Tuesday, December 04, 2012
daily bliss: books, identity, possibility
My Women and Popular Culture class is currently reading one of my favorite books, Stealing Buddha's Dinner, a memoir by Bich Minh Nguyen, and today we discussed identity. Specifically, we talked about the struggle to claim your identity as an adolescent, torn between being yourself, and competing visions of what's cool or right or comfortable. One of the many aspects I love about the memoir is that Bich reads voraciously, piling up library books, delighting in the free books on Reading Is Fundamental Days, and ogling the Scholastic Book Catalogue. I should note that she's my age, so her examples resonate in that deep "you're of my moment" way.

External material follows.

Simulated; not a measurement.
{"film": "amorphous In–Ga oxide (In:Ga = 2:1)", "defect": "one added H", "series": "Added H atoms in amorphous In–Ga oxide (In:Ga = 2:1), from site to site", "method": "Plane-wave PAW DFT in our DFT code, at the one k-point (¼, ¼, ¼) and at the film's own fixed lattice. r²SCAN found the structures, with the middle of a smooth cutoff at 330 eV in the searches and then at 540 eV. HSE06, DD-PBE0 and HISS are single points at those structures, at 510 eV. DD-PBE0 has 1/ε∞ = 0.259 of exact exchange, by the film's calculated ε∞, and HISS is a double range-separated hybrid. An even number of electrons was relaxed without spin, and then tested for a lower magnetic state in r²SCAN, but in the hybrids only at saddles with a narrow gap. \"HSE06, relaxed\" is no single point, but has each structure converged again in HSE06. At each charge DFT relaxed starting structures about the site, and for a full shell that stayed there a learned potential proposed more. The lowest form at the site was taken, which needn't be the lowest in the cell. Where hops were searched, it then settled, step by step, into any lower minimum that it reaches, with its electrons kept, over less than 0.2 eV or before any hop, and values are for the settled form unless they say otherwise. H was searched throughout one sphere, of radius 3.5 Å about an O, so its forms lie at different places. At +1 it's a hydroxyl. At −1 it was searched as H⁻ on metal, and separately as a hydroxyl beside two electrons that metals trap, and a level takes the lower of those in each method unless it says otherwise. That second search mostly began by drawing two metals together as the O between them made way. It had no learned potential, hops or settling, so how fast its form arises is unknown, and charge 0 wasn't started from it. A formation energy has the Fermi level at the conduction edge, counts O from ½O₂ and H from ½H₂ at rest, and has Kumagai and Oba's correction for a charge's images. A level (q/q′) is the Fermi level at which those charges tie. Levels are counted from the same method's conduction edge in the perfect cell, with its atoms at rest, so a negative one is in the gap and a positive one in the band. That edge is at Γ, from a 2×2×2 mesh. Electrons that spread over more than a quarter of the atoms are the band's, and give no value. Atoms' shares and charges, lengths and harmonic wavenumbers are r²SCAN's. A free energy adds the ideal gas and three modes for each atom that comes or goes, and no other change in the film's vibrations or edges. To see whether the glass itself had relaxed, each full shell's form was undone, with any missing O put back in the best of up to 25 holes. A form one hop away wasn't, and may include such a gain. It's the end of one of the lowest few hops, and others may end lower. In, Ga and Zn count as bonded to O within 2.65, 2.35 and 2.5 Å, and to H within 2.45, 2.2 and 2.25. A bond to O is broken or made if it passes that by 0.15 Å on both sides. Coordinates are in Å from the O, the vacant site, the H or the middle of two H.", "film's_making": "The film is modelled by 8 cubic, periodic and stoichiometric cells of 180 atoms, with no surface and no hydrogen of their own. A learned potential cooled each from a melt, at 10 K/ps from 1,900 to 700 K, at no pressure. r²SCAN relaxed the cells to zero pressure, though a cube keeps a shear stress of about 1 GPa, and aged them: it put a vacancy (neutral, and +2) or a proton at each O, or a hydride beside each metal atom, relaxed, undid that and relaxed again, and kept any form that was over 0.04 eV lower with no O–O or metal–metal bond. A wider search can still find lower ones. A sputtered or ALD film isn't made so, and its structure may differ.", "known_errors": "At 34 sites r²SCAN's search was repeated with twice the effort and another seed. Of their 60 forms, 49 kept their energy within 0.05 eV. Seven came out lower, by up to 0.4 eV (about 30% of r²SCAN's gap), and four higher, by up to 0.75. Where a search of the whole cell converged a vacancy, H⁺ or H⁻ at the same site, that was over 0.05 eV lower in 45 of about 520 comparisons, and by up to 0.9. Forms in five compositions were relaxed again in cells eight times as large, in r²SCAN at the lower cutoff and with no new search. Some bare vacancies then gave their electrons to the band, and fell by 0.4 to 1.5 eV (30% of r²SCAN's gap or more), so the small cell can hold forms that a film wouldn't. They were all three neutral ones whose filled level lay within 0.3 eV of the conduction edge, three of 13 from there to 0.7, and seven of eight at +1 within 0.6, but none of 14 deeper forms. With electrons kept at the defect, 39 levels moved by 0.05 eV (root mean square; 4% of that gap), and 81 formation energies by 0.06, but 20 others, in which more than five atoms move over 0.5 Å, by 0.18 (15%). At the same structures, 16 r²SCAN levels differed in VASP by 0.04 eV, and 40 formation energies by 0.07 (root mean squares; 3 and 5% of the gap). From each method's conduction edge, 29 levels lay on average 0.57 eV higher in r²SCAN than in the RPA with G₀W₀'s edge, and 0.40 higher in HSE06 (19 and 14% of G₀W₀'s gap). DD-PBE0's and HISS's differed from the RPA's by 2 and 5% of it (root mean squares), though their gaps are 17% wider. Those tests were made before the hydroxyl was searched at −1. With about twice the starts its energy stayed within 0.05 eV at 17 of 24 sites, fell at six, by up to 0.3 eV (about 25% of r²SCAN's gap), and rose at one, by 0.4. But at 27 of the 101 sites whose sphere held one of the lowest forms of a search of the whole cell, that lay under the site's own, by a median of 0.4 eV and up to 1.2, and in 20 of 147 cells a site's lay under the whole cell's, by up to 0.5. Where both searches were made, each takes a lower one among the other's few fully converged forms, but others may be missed by as much. In cells eight times as large, 20 forms with two electrons trapped beside one H were relaxed again too. Five of the nine whose filled level lay over r²SCAN's conduction edge or within 0.3 eV of it gave them to the band, but none of 11 deeper ones. With their electrons kept, their levels moved by 0.05 eV (root mean square; 3% of r²SCAN's gap). With the hydroxyl, 13 r²SCAN levels differed in VASP by 0.02 eV (2% of the gap), and 11 lay on average 0.57 eV over the RPA's, HSE06's 0.36 over, DD-PBE0's 0.04 under and HISS's 0.06 over (19, 12, 1 and 2% of G₀W₀'s gap). The correction for images puts its whole charge at the H, which by a model of two point charges lowers its level by about 0.02 eV.", "lab_check": "We found no measured thermodynamic level or formation energy of this defect in an amorphous film, so those and their trends with composition are unchecked. r²SCAN and HSE06 make H a shallow donor in crystalline ZnO, In₂O₃ and β-Ga₂O₃, as H or muonium is observed to be, while DD-PBE0 and HISS put its (+1/−1) level 0.3 eV under β-Ga₂O₃'s conduction edge. In dense amorphous InGaZnO₄ each method makes the lowest H⁺ stabler than the lowest H⁻ up to the conduction edge, in all eight cells, and in HSE06 no neutral atom was stable at any of 58 sites, as measured carriers and muons imply. A hydroxyl beside two trapped electrons, which was searched after that check, is stabler than the cell's lowest H⁺ at the edge in one of them in DD-PBE0 and HISS, and in none in r²SCAN or HSE06. With no bar set, H⁻'s filled level there (at the 50 or so sites where it stood out from the valence band) was on average 27% shallower in HSE06 than a measured state that grows with H but may be OH's, and 3 to 6% deeper in HISS and DD-PBE0. Five of hydrogen's harmonic wavenumbers in crystalline ZnO and In₂O₃ were 5.3% from measured ones in r²SCAN (root mean square, with the stretches' anharmonicity taken out), which just misses our bar of 5%. HSE06's gap of amorphous InGaZnO₄ is 21% under measured ones, and DD-PBE0's and HISS's are 8 to 9% over.", "cell": {"atoms": "In48 Ga24 O108", "side_Å": 13.11, "film's_density_g/cm³": 6.44}, "site": "cell 8, site 99, an O that was chosen at random, apart from its cell's others", "cell's_gap_eV": {"r²SCAN": 1.36, "HSE06": 2.33, "DD-PBE0": 3.1, "HISS": 3.3, "HSE06, relaxed": 2.37}, "calculated_static_permittivity_in_the_correction": 14.8, "charges": [{"charge": "+1", "starting_structures": "53, of which 11 went to another place or bonding", "hydrogen_is": "a hydroxyl", "hydrogen": [{"nearest_O_Å": 0.969, "next_O_Å": 2.22, "between_those_O_Å": 3.08, "nearest_O's_metals": "In at 2.15 Å (6 O), In at 2.16 Å (6 O)", "Bader_charge_e": 0.56}], "from_the_chosen_site_Å": 2.73, "film's_change": {"furthest_move": "Ga by 1.16 Å", "move_over_0.5_Å": "1 Ga and 3 O", "bonds_broken": "4 In–O and 1 Ga–O", "bonds_made": "3 In–O and 1 Ga–O"}, "atoms_within_3.5_Å_xyz": "H 0.00 0.00 0.00; O 0.09 0.74 0.62; O -1.10 -1.84 -0.58; O 1.80 0.61 -1.57; In 0.14 -0.29 2.52; In 1.38 2.25 -0.20; In -0.19 -1.34 -2.43; O 0.86 -2.06 1.73; O 1.42 -2.24 -1.20; Ga 2.65 -0.85 -0.90; O -1.95 -0.41 2.18; In -2.75 -1.19 0.35; In -2.09 1.62 -1.48; O -3.01 0.93 0.25; O -1.94 -0.13 -2.54; O -0.39 2.97 -1.27; Ga -2.25 1.60 1.82; In 0.04 -3.30 0.26", "H's_wavenumbers_cm⁻¹": [3666, 881, 645], "formation_energy_eV": {"r²SCAN": -0.85, "HSE06": -0.79, "DD-PBE0": -0.47, "HISS": -0.56, "HSE06, relaxed": -0.84}, "of_which_the_images'_correction_in_r²SCAN_eV": 0.07, "to_add_for_a_free_energy_eV": {"for its H, against 0.05 bar of H₂": {"100 °C": 0.44, "250 °C": 0.56, "400 °C": 0.68}}}, {"charge": "0", "starting_structures": "2, of which 2 gave electrons to the conduction band", "no_form": "r²SCAN found none here, and the hybrids weren't tried."}, {"charge": "−1", "searched_as": "H⁻ on metal", "starting_structures": "45, of which 4 went to another place or bonding and 14 gave electrons to the conduction band", "hydrogen_is": "H on metal", "hydrogen": [{"nearest_O_Å": 2.212, "its_metals": "Ga at 1.77 Å (4 O), In at 1.88 Å (5 O)", "Bader_charge_e": -0.45}], "from_the_chosen_site_Å": 3.18, "film's_change": {"furthest_move": "O by 0.44 Å", "bonds_broken": "1 In–O", "bonds_made": "1 In–O"}, "atoms_within_3.5_Å_xyz": "H 0.00 0.00 0.00; Ga -1.44 -0.95 -0.37; In 0.51 -0.34 1.78; O -0.03 -1.73 -1.38; O -1.69 -0.45 1.55; O 1.37 1.95 0.14; Ga -0.13 2.32 -0.94; O -0.23 1.09 -2.34; O -1.59 2.22 0.22; O 2.38 -0.93 1.02; Ga 2.81 0.75 -0.19; O 0.02 1.54 2.56; O -2.68 -0.02 -1.45; O 2.61 -0.61 -1.51; Ga -1.88 1.50 1.97; In 1.05 -0.54 -3.01; O 0.47 -2.93 1.48; In 1.92 -2.70 -0.19", "H's_wavenumbers_cm⁻¹": [1388, 1268, 795], "highest_filled_Kohn–Sham_level_with_over_8%_on_H,_where_near_or_over_the_valence_edge_eV": {"r²SCAN": -0.76, "HSE06": -1.55, "DD-PBE0": -2.31, "HISS": -2.35, "HSE06, relaxed": -1.59}, "formation_energy_eV": {"r²SCAN": 2.11, "HSE06": 1.98, "DD-PBE0": 1.64, "HISS": 1.62, "HSE06, relaxed": 1.94}, "of_which_the_images'_correction_in_r²SCAN_eV": 0.09, "a_lower_form_one_hop_away": {"hop": "H moves among the metals", "barrier_in_r²SCAN_eV": 0.43, "formation_energy_eV": {"r²SCAN": 1.69, "HSE06": 1.5, "DD-PBE0": 1.15, "HISS": 1.03, "HSE06, relaxed": 1.46}}, "to_add_for_a_free_energy_eV": {"for its H, against 0.05 bar of H₂": {"100 °C": 0.33, "250 °C": 0.46, "400 °C": 0.58}}}, {"charge": "−1", "searched_as": "a hydroxyl beside two trapped electrons", "starting_structures": "100, of which 64 gave electrons to the conduction band, 5 went to another place or bonding and 1 trapped their charge elsewhere in the film", "hydrogen_is": "a hydroxyl", "hydrogen": [{"nearest_O_Å": 1.006, "next_O_Å": 1.5, "between_those_O_Å": 2.49, "nearest_O's_metals": "In at 2.15 Å (5 O), In at 2.18 Å (7 O), In at 2.32 Å (5 O)", "Bader_charge_e": 0.62}], "trapped_electrons": {"of_the_highest_filled_level": "In with 5 O has 20% (and gains 0.55 e), In with 5 O has 19% (and gains 0.55 e)", "closest_of_those_metals": "In–In at 2.87 Å, against 3.49 in the perfect film"}, "from_the_chosen_site_Å": 3.05, "film's_change": {"furthest_move": "O by 2.01 Å", "move_over_0.5_Å": "1 O", "bonds_broken": "1 In–O", "bonds_made": "1 In–O and 1 Ga–O"}, "atoms_within_3.5_Å_xyz": "H 0.00 0.00 0.00; O -0.68 -0.27 -0.69; O 1.19 0.31 0.85; Ga 2.22 -0.94 -0.13; In 1.50 2.02 -0.34; O 2.06 0.25 -1.58; In 0.42 -0.48 2.63; In 0.07 -1.34 -2.40; O -1.66 -0.59 2.15; In -2.24 -1.67 0.31; In -2.16 1.11 -1.52; O 1.49 -2.41 -1.03; O -0.22 2.68 -1.35; O 1.10 -2.28 1.73; Ga -2.15 1.34 1.85; O -3.08 0.54 0.37; O -0.49 1.47 3.13", "H's_wavenumbers_cm⁻¹": [2813, 1167, 1110], "trapped_electrons'_Kohn–Sham_level_eV": {"r²SCAN": -0.36, "HSE06": -0.91, "DD-PBE0": -1.63, "HISS": -1.46, "HSE06, relaxed": -1.06}, "formation_energy_eV": {"r²SCAN": 1.22, "HSE06": 1.05, "DD-PBE0": 0.72, "HISS": 0.83, "HSE06, relaxed": 1.01}, "of_which_the_images'_correction_in_r²SCAN_eV": 0.07, "to_add_for_a_free_energy_eV": {"for its H, against 0.05 bar of H₂": {"100 °C": 0.43, "250 °C": 0.56, "400 °C": 0.69}}, "relaxed_at_+1,_in_r²SCAN_at_the_lower_cutoff": {"over_the_form_given_at_+1_eV": 0.44, "film's_furthest_atom_from_its_first_place_Å": 0.47}}], "level_(+1/−1)_from_the_conduction_edge_eV": {"r²SCAN": 1.04, "HSE06": 0.92, "DD-PBE0": 0.59, "HISS": 0.69, "HSE06, relaxed": 0.92}, "that_level_with_each_form_at_−1_eV": {"searched as H⁻ on metal": {"r²SCAN": 1.48, "HSE06": 1.38, "DD-PBE0": 1.05, "HISS": 1.09, "HSE06, relaxed": 1.39}, "searched as a hydroxyl beside two trapped electrons": {"r²SCAN": 1.04, "HSE06": 0.92, "DD-PBE0": 0.59, "HISS": 0.69, "HSE06, relaxed": 0.92}}, "that_level_with_the_lower_forms_one_hop_away_eV": {"r²SCAN": 1.04, "HSE06": 0.92, "DD-PBE0": 0.59, "HISS": 0.69, "HSE06, relaxed": 0.92}, "stable_charge_at_the_conduction_edge,_before_any_hop": {"r²SCAN": "+1", "HSE06": "+1", "DD-PBE0": "+1", "HISS": "+1", "HSE06, relaxed": "+1"}, "those_methods_agree_on_it": true, "notes": ["At charge +1, the film doesn't go back once the defect is undone, but in r²SCAN stays 0.12 eV over where it began."], "note_on_the_runs": "A run of rough relaxations has up to four, with the time of all and the steps of the longest.", "run_times": ["rough r²SCAN relaxations of a search, in our DFT code, 32 runs (180 to 181 atoms): 48 to 911 s each on 8 vCPUs (AMD EPYC).", "relaxations with a learned potential, and not DFT, 2 runs (181 atoms): 7 to 9 s each on one shared H100.", "r²SCAN relaxation and single point, in our DFT code, 5 runs (180 to 181 atoms): 166 to 880 s each on 8 vCPUs (AMD EPYC, Intel Xeon).", "single points in HSE06, DD-PBE0, HISS, with the search for lower states, in our DFT code, 3 runs (180 to 181 atoms): 38 s each on one H200.", "HSE06 relaxation and single point, in our DFT code, 3 runs (180 to 181 atoms): 20 to 24 s each on one H200.", "r²SCAN force constants by finite differences, in our DFT code, 3 runs (181 atoms): 228 to 889 s each on 8 vCPUs (AMD EPYC, Intel Xeon).", "the molecule H₂ in each method, in our DFT code (2 atoms): 61 s on one H200.", "rough r²SCAN relaxations of a search, in our DFT code, 27 runs (180 to 181 atoms): 238 to 2,310 s each on 4 vCPUs (AMD EPYC, Intel Xeon).", "single points in HSE06, DD-PBE0, HISS, with the search for lower states, in our DFT code (181 atoms): 48 s on one H100.", "HSE06 relaxation and single point, in our DFT code (181 atoms): 36 s on one H100.", "single points in r²SCAN, HSE06, DD-PBE0, HISS, with the search for lower states, in our DFT code (180 atoms): 149 s on one H200.", "single points in HSE06, with the search for lower states, in our DFT code (180 atoms): 36 s on one H200."]}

But I digress. Bich finds herself in books. As the class discussed her identity struggle, I shared some of my story—how being the bookish girl, more comfortable and happier in books than real life, made me a target for some of the "cooler," jockier girls in middle school. I mused to my class that it's a wonder we make it through those times, and bragged that despite, nay, because of my bookish past, here I am, with a whole room of people, who are listening to me...talk about books! Take that, J-- (I named the most obnoxious middle school girl I could remember). My students laughed.
This evening, as I sit here feeling a bit blue, a bit overwhelmed with all the non-reading bits of my job, I realize a few things. One, I'm fairly certain that J- had issues of her own. We all did. Two, I don't think I've entirely made it through that struggle yet.
I am confident with who I am, knowing all too well my flaws and strengths. I know my quirks, and I realize elements that might still change and grow, and elements that are likely fixed (insert detailed list of your own here, dear reader). But as I age, I realize the identity issues remain. They simply take another form, and I don't turn to books as often as I used to for solace, comfort, or understanding (something I need to fix).
My mind keeps circling around motherhood, as that window inches more closed everyday. My fingers ache to trace out gorgeous, achingly true poems and stories, but my mind-heart-soul holds them close out of fear that they will not, ever, be good enough. My soul longs to reconnect with so many friends who've been my saving grace and delight through the years, and who now seem just out of reach. I long to spend as much time as possible with my family. I dream of ways to make my already strong marriage even stronger.
I think about the years I've spent and the years I have left. What do I want to do? Who do I want to be? How much time do I have? I'm at turns urgent and contemplative, anxious and laissez faire.
When the questions and longings seem too much, I cull one of my favorite lines of poetry out of my memory (or flip over my iPad, on which it is engraved):
I dwell in Possibility
And I try to transform the struggle into a wide, free expanse where the future is open before me...sublimely.